1. 15 4月, 2019 1 次提交
  2. 21 11月, 2018 1 次提交
  3. 29 9月, 2018 2 次提交
    • B
      xfs: refactor xfs_buf_log_item reference count handling · 95808459
      Brian Foster 提交于
      The xfs_buf_log_item structure has a reference counter with slightly
      tricky semantics. In the common case, a buffer is logged and
      committed in a transaction, committed to the on-disk log (added to
      the AIL) and then finally written back and removed from the AIL. The
      bli refcount covers two potentially overlapping timeframes:
      
       1. the bli is held in an active transaction
       2. the bli is pinned by the log
      
      The caveat to this approach is that the reference counter does not
      purely dictate the lifetime of the bli.
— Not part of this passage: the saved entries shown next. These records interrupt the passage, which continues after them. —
Neural-network predictions for possibly hypothetical materials

Au₆GaIn₂ (P3̄m1)
functional: ML-r²SCAN
13 component of the elastic stiffness tensor in Voigt notation: 86 GPa

N₄S₁₃V₂ (P1̄)
functional: ML-r2SCAN+rVV10 shifted to the HSE06 gap
refractive index n (λ → ∞): 2.4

Estimates, from a fitted model

compound | ML-estimated Young's modulus [GPa]
Dy2NiSn6 = 100
TiFeNi = 180
Co0.15Fe0.85Ge = 190
Fe5B1.99P1.01 = 270
Rh0.06Tc0.94O2 = 230
Hf5Sn2C3 = 250
MnRhNi = 210
MoC = 546
Lu4AlC3 = 180
Ta0.77V0.23C = 502
WSn3O7 = 56
Ba2GdReO6 = 170
Zr0.75Al0.25N = 390
ZrC0.9405N0.0495 (Fm-3m) = 410
Nb1.52Mn1.48 = 230
HfNbFeTiVC5 = 390
Lu0.19Sc0.81MnSi = 180
GdAl0.7Si1.3 = 130
Yb0.92S0.08P = 110
Ti0.62Fe2.38 = 200
Ge0.15Fe3.85N0.95 = 130
TaHf4CO4 = 290
Fe2WSi4 (Immm) = 330
MnNi5H2C = 160
LaNiP = 120
Ba0.92Ni4Sn11Sb = 100
ZrP0.1Ti0.9Mn = 140
Yb0.98Sc0.02 = 24
Ti0.51W0.49C = 520
KVC = 64
ZrNiBi = 130
Zr5N3 = 250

{"formula": "YTeO6Cl", "sg": "Cmce", "xc": "ML-r²SCAN+rVV10", "pressure derivative of the band gap [meV/GPa]": 13}
{"formula": "NH4K5Mg4Sn5S17", "sg": "I-4m2", "xc": "ML-r²SCAN+rVV10", "pressure derivative of the band gap [meV/GPa]": 33}
{"formula": "vanadyl arsenate (VO(AsO4))", "sg": "P4/n", "xc": "ML-r²SCAN+rVV10", "pressure derivative of the band gap [meV/GPa]": -9}
{"formula": "C12H8MnN10", "sg": "P-1", "xc": "ML-r²SCAN+rVV10", "pressure derivative of the band gap [meV/GPa]": -89}
{"formula": "RbSiIO6", "sg": "P-1", "xc": "ML-r2SCAN", "pressure derivative of the band gap [meV/GPa]": 69}
{"formula": "orthorhombic perovskite scandium chromite", "xc": "ML-r²SCAN+U", "pressure derivative of the band gap [meV/GPa]": 4}
{"formula": "NH4AlGeO4", "sg": "I-4", "xc": "ML-r2SCAN", "pressure derivative of the band gap [meV/GPa]": 76}
{"formula": "C16H12N6O2", "sg": "P21/c", "xc": "ML-r²SCAN+rVV10", "pressure derivative of the band gap [meV/GPa]": -77}
{"formula": "C8H8O4Mo", "sg": "Aea2", "xc": "ML-r²SCAN+rVV10", "pressure derivative of the band gap [meV/GPa]": -106}
{"formula": "K2SiO3", "sg": "P-1", "xc": "ML-r²SCAN+rVV10", "pressure derivative of the band gap [meV/GPa]": 125}
{"formula": "calcium silver hafnium fluoride CaAg2HfF8", "sg": "I-4", "xc": "ML-r2SCAN", "pressure derivative of the band gap [meV/GPa]": -3}
{"formula": "calcium titanium nitride Ca5Ti2N6", "sg": "P-1", "xc": "ML-r2SCAN", "pressure derivative of the band gap [meV/GPa]": 26}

Properties predicted by machine learning for real and hypothetical materials (not first-principles results)

When tetragonal ZnAl2SiAs4 (I-42m, no. 121) is calculated with ML-HSE06, the energy of formation is -0.45 eV per atom.
We ran ML-r2SCAN with HSE06 band edges on the Ge self-interstitial (Ge_i) in orthorhombic Ba2GeO4 (Pna2_1, no. 33) (in the growth regime where the defect forms most readily) (remark: further charges may be stable) and found that its formation energy with Fermi level in mid gap is 3.00 eV.
When orthorhombic Mn4Tc2Os3N6 (Pnnm, no. 58) is calculated with ML-r²SCAN, the bulk modulus is 251 GPa.
When La2MgAg3Ga4 (P-4m2) is calculated with ML-r²SCAN, the energy of formation is -0.45 eV per atom.
We ran ML-r²SCAN on a dilute Mo solute in Ag (Fm-3m) and found that its heat of solution from its element is 2.63 eV.
When tetragonal Hf3Th2Nb3W2C5N20 (P4/mmm, no. 123) is calculated with ML-r²SCAN, the shear modulus is 75 GPa.
When monoclinic Ca2BiCuSe6 (P2_1/c, no. 14) is calculated with ML-r²SCAN (remark: without LO-TO splitting), the top optical phonon is 236 cm⁻¹.
When cubic CdTa2O6 (Fm-3m, no. 225) is calculated with ML-r²SCAN, the electronic permittivity is 5.48.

Surrogate-model predictions for known or invented materials (not first-principles results)

Compound & Space group & System & Method & Remark & Ionisation energy [eV] \\
\hline
orthorhombic Sr$_{2}$TmLuB$_{6}$O$_{14}$ & Cmme & (110) slab, from the bulk band edges & ML-DFT-HSE06 & 4f levels left out & 7.74 \\
orthorhombic SrV$_{2}$O$_{5}$ & Pmmn & (001) slab, from the bulk band edges & ML-DFT-HSE06 & - & 5.27 \\
orthorhombic ordered In$_{0.5}$Sc$_{0.5}$N & Pna2$_{1}$ & (210) slab, from the bulk band edges & ML-DFT-r2SCAN & - & 4.96 \\
orthorhombic Cs$_{2}$ZrAs$_{2}$ & Ibam & (130) slab, from the bulk band edges & ML-r2SCAN+rVV10 & - & 2.17 \\
trigonal Ba$_{2}$CaBi$_{2}$ & P$\bar{3}$m1 & (0001) slab, from the bulk band edges & ML-r2SCAN+rVV10 & - & 2.44 \\
K3AuSn4 & Pmmn & (110) surface, from the bulk band edges & ML-DFT-HSE06 & - & 2.76 \\
monoclinic CdAl$_{4}$As$_{4}$S & Cm & (001) slab, from the bulk band edges & ML-r2SCAN+rVV10 & - & 5.10 \\
rhombohedral Ca$_{4}$LaSc$_{3}$Cu$_{4}$Se$_{12}$ & R$\bar{3}$m & (0001) slab, from the bulk band edges & ML-r2SCAN+rVV10 & - & 5.28 \\
K2CuO2 & I4/mmm & (001) surface, from the bulk band edges & ML-r2SCAN+U & - & 2.80 \\
monoclinic K$_{3}$Li$_{2}$Al$_{3}$Se$_{8}$ & C2/m & (201) slab, from the bulk band edges & ML-r2SCAN+rVV10 & - & 4.94 \\
tetragonal RbAlS$_{2}$ & I$\bar{4}$2d & (110) slab, from the bulk band edges & ML-DFT-HSE06 & - & 6.13 \\
Ag5TaO5 & C2/m & (001) surface, from the bulk band edges & ML-DFT-r2SCAN & - & 5.21 \\
monoclinic Li$_{2}$LaYTe$_{4}$ & P2$_{1}$/m & (10$\bar{1}$) slab, from the bulk band edges & ML-r2SCAN+rVV10 & - & 4.90 \\
orthorhombic Y$_{3}$NbO$_{7}$ & C222$_{1}$ & (301) slab, from the bulk band edges & ML-DFT-r2SCAN & - & 6.40 \\
orthorhombic Co$_{3}$ZrO$_{5}$ & Pca2$_{1}$ & (001) slab, from the bulk band edges & ML-DFT-HSE06 & - & 6.22 \\
NaYSi2O6 & C2/c & (20-1) surface, from the bulk band edges & ML-DFT-HSE06 & - & 8.15 \\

IOW, when a dirty buffer is
      physically logged and unpinned, the bli refcount may go to zero as
      the log item is inserted into the AIL. Only once the buffer is
      written back can the bli finally be freed.
      
      The above semantics means that it is not enough for the various
      refcount decrementing contexts to release the bli on decrement to
      zero. xfs_trans_brelse(), transaction commit (->iop_unlock()) and
      unpin (->iop_unpin()) must all drop the associated reference and
      make additional checks to determine if the current context is
      responsible for freeing the item.
      
      For example, if a transaction holds but does not dirty a particular
      bli, the commit may drop the refcount to zero. If the bli itself is
      clean, it is also not AIL resident and must be freed at this time.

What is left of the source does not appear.